From my very limited understanding of the issue :

-Basques aren’t an ethnic minority, but a cultural one

-There actually isn’t a majority supporting independence.

-They claim a territory more extended than what is actually populated mostly by Basques

-They’re clearly opposed to a democratic process. They don’t allow anyone not an independentist running in a local election. If, very accidentally, someone dares to run for, say, mayor and is actually elected, he needs bodyguards. It also seems to me that they are opposed to the principle of a referendum (because they suspect they would lose).
I’m not stating that Spain would agree to grant independence to Basque country if none of this was true, but my overall opinion is that the Basques don’t have a leg to stand on. Not even taking into account the fact that they’re using terror both within and outside the Basque country to achieve their goals.

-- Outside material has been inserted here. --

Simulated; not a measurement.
{"formula": "Na2AuBi", "space_group": "Cmcm", "property": "surface energy and band edges", "of": {"face": "(3 1 0)", "termination": "Bi, with Na at 0.28 Å beneath it as cut"}, "method": {"name": "r²SCAN+rVV10 on a slab, with HSE06 for the band edges that are marked so", "program": "dft", "known_error": "In our tests on ten faces, ionisation energies were on average 0.4 eV off in HSE06 and 0.8 in r²SCAN, and up to 1.1 and 1.7 too low (MgO), and seven faces' affinities 0.3 and 0.4 eV off on average, and up to 0.9 and 1.2; the surface energy is untested."}, "notes": ["The cut breaks 13.9 Na–Bi (3.17 to 3.36 Å) bonds per nm², besides 16.6 Na–Au (3.34 to 3.58 Å) and 5.5 Na–Na (3.36 to 3.40 Å) contacts, for the two new faces together.", "The slab is bare and stoichiometric. A learned potential (PET-OMat) chose its cut and starting positions, from which r²SCAN+rVV10 relaxed it, with its middle held. A reconstruction may have been missed.", "The remaining notes are on the crystal's structure and ground state.", "The ground state's two gaps alone don't show whether spin–orbit coupling has inverted the bands.", "Without spin–orbit coupling, the gap in r²SCAN+rVV10 of a compound of Pb, Bi or Po can be far wider than the real one, as it is in PbTe and Bi₂Te₃.", "With spin–orbit coupling a gap in r²SCAN+rVV10 is usually too narrow, unless the bands are inverted, so it needn't be nearer the real one than the gap without."], "caution": "Some of these results are doubtful; see the notes after them.", "values": {"surface_energy_J_per_m2": 0.5, "ionisation_energy_eV": 3.61, "electron_affinity_eV": 3.12, "ionisation_energy_hse06_eV": 3.75, "electron_affinity_hse06_eV": 3.1, "gap_at_face_eV": 0.49, "tensile_surface_stress_averaged_over_directions_N_per_m": -0.1, "outer_atoms_move_out_from_slab_middle_A": {"Bi": 0.16}}, "structure": {"cell": {"a": 9.35, "b": 7.644, "c": 5.822}, "sites": [["Na", "8g", 0.1798, 0.3265, 0.25], ["Au", "4a", 0, 0, 0], ["Bi", "4c", 0, 0.6913, 0.25]], "relaxed_in": "r²SCAN+rVV10", "starting_structure": "a calculated one from the Materials Project", "slab": {"atoms": 48, "thickness_A": 17.3, "surface_cell": {"a": 5.82, "b": 12.38, "gamma": 90.0}}}, "ground_state": {"method": "r²SCAN+rVV10", "program": "dft", "energy_above_hull_meV_per_atom": 0, "magnetic_order": "none"}, "notes_on_the_results": {"notes": ["The values leave out spin–orbit coupling, which takes the crystal's gap from 0.49 to 0.24 eV, and can move both band edges. If it inverts the bands, the real face may have states that cross the gap.", "Another cut of this face gives 0.45 J/m².", "The remaining notes are on the crystal's structure and ground state.", "Learned potentials relaxed some other structures of this formula and put them higher, and DFT didn't calculate them, so one may still be lower."]}, "run_times": {"this_property": ["The learned potential PET-OMat, first guess at the structure, which DFT may not use (8 atoms): 7 s on 4 vCPUs (AMD EPYC).", "The learned potential PET-OMat, screening and relaxations of candidate slabs, 3 runs (at most 128 atoms): from 58 s (1 face) to 4.6 min (15 faces) on 16 vCPUs (Intel Xeon), summing to 6.7 min.", "r²SCAN+rVV10 relaxation in a fixed cell, 8 runs (cell with vacuum): from 13 s (24 atoms, 12 k-points, 4 steps) to 47 s (48 atoms, 8 k-points, 4 steps) on 16 vCPUs (AMD EPYC), summing to 4.1 min.", "r²SCAN+rVV10 single point, 10 runs (cell with vacuum): from 14 s (24 atoms, 20 k-points) to 30 s (48 atoms, 15 k-points) on 16 vCPUs (AMD EPYC), summing to 3.4 min.", "r²SCAN+rVV10 single point, 5 runs: from 13 s (8 atoms, 160 k-points) to 19 s (24 atoms, 9 k-points, cell with vacuum) on 4 vCPUs (AMD EPYC), summing to 77 s.", "r²SCAN+rVV10 single point with band energies, 4 runs (cell with vacuum): from 30 s (32 atoms, 25 k-points, bands at 22 k-points) to 54 s (48 atoms, 15 k-points, bands at 18 k-points) on 16 vCPUs (AMD EPYC), summing to 2.9 min.", "r²SCAN+rVV10 single point with band energies (8 atoms, 105 k-points, bands at 1 k-point): 10 s on 4 vCPUs (AMD EPYC).", "HSE06 single point with band energies (8 atoms, 105 k-points, bands at 10 k-points): 29 s on 16 vCPUs (AMD EPYC).", "HSE06 single point, 4 runs (cell with vacuum): from 33 s (24 atoms, 9 k-points) to 2.5 min (32 atoms, 6 k-points) on 16 vCPUs (AMD EPYC), summing to 5.5 min.", "Together these used 6.2 vCPU-hours.", "These runs were for 4 cuts of its faces together."]}}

Generally, I would happily support most secessionist movements (probably including Ossetia, though I don’t know enough about it to know for sure) but definitely not this one.
Generally speaking, I’m in favour of self-determination in almost all cases, with a couple caveats (a population of a decent size and actually ethnically and/or culturally and/or geographically distinct).

How do you feel about the secessionist movements in Hawaii? How would you feel if that began to turn violent?

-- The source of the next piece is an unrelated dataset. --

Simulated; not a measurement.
{"formula": "La5RuPt2", "space_group": "C2/m", "property": "orbital make-up of the electronic states", "method": {"name": "r²SCAN, with Löwdin's projections of the states", "program": "our DFT code", "known_error": "In our tests on 61 crystals, our DFT code and VASP agreed within 0.05 eV on a centre and 1 point on a share nine times in ten, but another choice of orbitals often changes a share by 10 to 60% of itself, and typically moves a centre by 0.1 eV, or by 0.3 for an early metal's d and 0.7 for a metal's p."}, "notes": ["Our DFT code projects the states on free atoms' orbitals, made orthogonal by Löwdin's method, and our own script averages over energy, so counts and shares are approximate.", "A shell's centre is the mean energy of the middle 80% of its filled states, over all its element's atoms, and its marks are the means around their 10% and 90% points. Its count includes its share of the bonds, so a formally empty shell has one too.", "Energies are from the Fermi level, and states are counted down to −12 eV, or −17 for La 5d. A shell may have gaps between its marks, so its centre is a mean and needn't be a level. Weight in a distant band can pull a mark far out, and the centre too.", "Densities of states are of both spins, and are converged to about 5%, except beside narrow peaks and in dips. Those at the Fermi level are averaged over about 0.1 eV, so beside a steep edge they take in its tail.", "The rest of the states lies in shells that aren't named, such as most elements' outer s, or in no orbital, as between the atoms. Most metals' empty p shells aren't projected on, so their neighbours' counts and shares take in part of that weight.", "The d shell of La is wide enough to take in part of the neighbours' states, so its weight in the filled states and at the Fermi level can be too high.", "The f shell of La is empty in the free atom, so its count is mixed in from other states, and its weight in the filled states and at the Fermi level depends much on the projection.", "These states are calculated without spin–orbit coupling, which would split Pt 5d."], "caution": "The crystal's structure or ground state is in some doubt; see the notes after the results.", "values": {"filled_shells": {"La 5d": {"electrons_per_atom": 2.0, "centre_eV": -2.06, "lower_mark_eV": -4.2, "upper_mark_eV": -0.3}, "La 4f": {"electrons_per_atom": 0.2, "centre_eV": -2.13, "lower_mark_eV": -3.9, "upper_mark_eV": -0.3}, "Ru 4d": {"electrons_per_atom": 7.4, "centre_eV": -2.06, "lower_mark_eV": -2.5, "upper_mark_eV": -1.4}, "Pt 5d": {"electrons_per_atom": 8.9, "centre_eV": -3.79, "lower_mark_eV": -4.2, "upper_mark_eV": -3.2}}, "states_at_the_fermi_level_per_eV_per_atom": 0.73, "mean_states_per_eV_per_atom_in_ranges_from_the_fermi_level": {"−1.5 to 0 eV": 0.61, "−0.3 to 0 eV": 0.72, "0 to 0.3 eV": 0.73, "0 to 1.5 eV": 1.34}, "shares_at_the_fermi_level_percent": {"La 5d": 65, "La 4f": 7, "Ru 4d": 4, "Pt 5d": 2, "the rest": 22}, "states_at_the_fermi_level_per_eV_per_atom_of_its_element": {"La 5d": 0.76, "La 4f": 0.08, "Ru 4d": 0.2, "Pt 5d": 0.06}}, "structure": {"cell": {"a": 13.139, "b": 5.901, "c": 9.209, "beta": 133.28}, "sites": [["La", "2a", 0, 0, 0], ["La", "4i", 0.2224, 0, 0.6258], ["La", "4i", 0.4156, 0, 0.2084], ["Ru", "2b", 0, 0.5, 0], ["Pt", "4i", 0.3019, 0, 0.391]], "relaxed_in": "r²SCAN", "starting_structure": "a calculated one from the Alexandria database"}, "ground_state": {"method": "r²SCAN", "program": "our DFT code", "energy_above_hull_meV_per_atom": 56, "magnetic_order": "none"}, "notes_on_the_results": {"notes": ["Within 1.5 eV of the Fermi level the density of states, per eV and atom and averaged over about 0.1 eV, is highest (1.73) at +0.90 eV. Within 1.5 eV of the Fermi level it is lowest (0.43) at −1.45 eV.", "The remaining notes are on the crystal's structure and ground state.", "The crystal lies 56 meV per atom above another structure of this formula, one built by analogy with a form of La₅RuSb₂, in space group Pnma."]}, "run_times": {"this_property": ["Our DFT code, r²SCAN single point with density of states (8 atoms, 7×7×7 k-mesh, 13×13×13 k-mesh for the density of states): 51 s on 16 vCPUs (AMD EPYC)."]}}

America is a fairly unique country in that we don’t have many “peoples” living on their homelands. But let’s look at, say, India. India has secessionist movements in nearly every state. If they begin willy nilly to grant their several hundred ethnic groups independence, you would no longer have the worlds’ largest democracy. You would have a mass of tiny ethnic states, most likely led by big-personality types determined to advance their own “peoples”, as opposed to more reasoned a wide-looking politicians you would find in a larger democracy.

And with ethnic states comes ethnic conflict. They all begin bickering over tiny pieces of land and fuzzy borders. People caught on the wrong side get in trouble. And then a place that was once a relatively stable and democratic society now looks like Israel vs. Palenstine.

So I can fully understand why states- especially large ethnically diverse states- keep a lid on sucessionist movements.

Your arguments are sound, but I’m absolutely not convinced they’re the actual reasons why states are opposed to secession. I’m pretty sure that misguided nationalism (we’re not going to let go our god-given right to rule this piece of land) is the main motive.

I guess this depends how you define “ethnic” vs. “cultural”. A certain percentage ( now a minority ) are certainly linguistically distinct. As a group they also have a pecularially large incidence of Rh- and a pecularially small incidence of B/AB blood types. Whether that all adds up to ethnicity, I’ll leave to someone else :).

But I will add - Brittany for the Bretons!!! :stuck_out_tongue:

I hate to say “slippery slope”, but the Basques are only the most militant and violent of a number of groups that may then be motivated towards independence. Spain may not lose much if it gives up the Basque lands, but what about Catalonia?

Now that Kosovo has established a precident, I think we’ll see more of this thing. If the UN let’s Kosovo in then it’s pretty much a fact that as long as the minority group has some kind of “autonomous” status then if they vote to break away it’s OK.

One of the reasons saner European statesmen block Georgian and Ukrainian NATO membership is that they still have massive unresolved ethnic conflicts. NATO isn’t there to allow one ethnic group to settle scores with its enemies without interference.

Ukraine in particular is split between western leaning and ethnic russians vehemently opposed to NATO membership. No way we should admit them until that issue is resolved.

Ditto with Georgia although hopefully once they are shorn of the provinces who don’t want to be part of Georgia they can be admitted.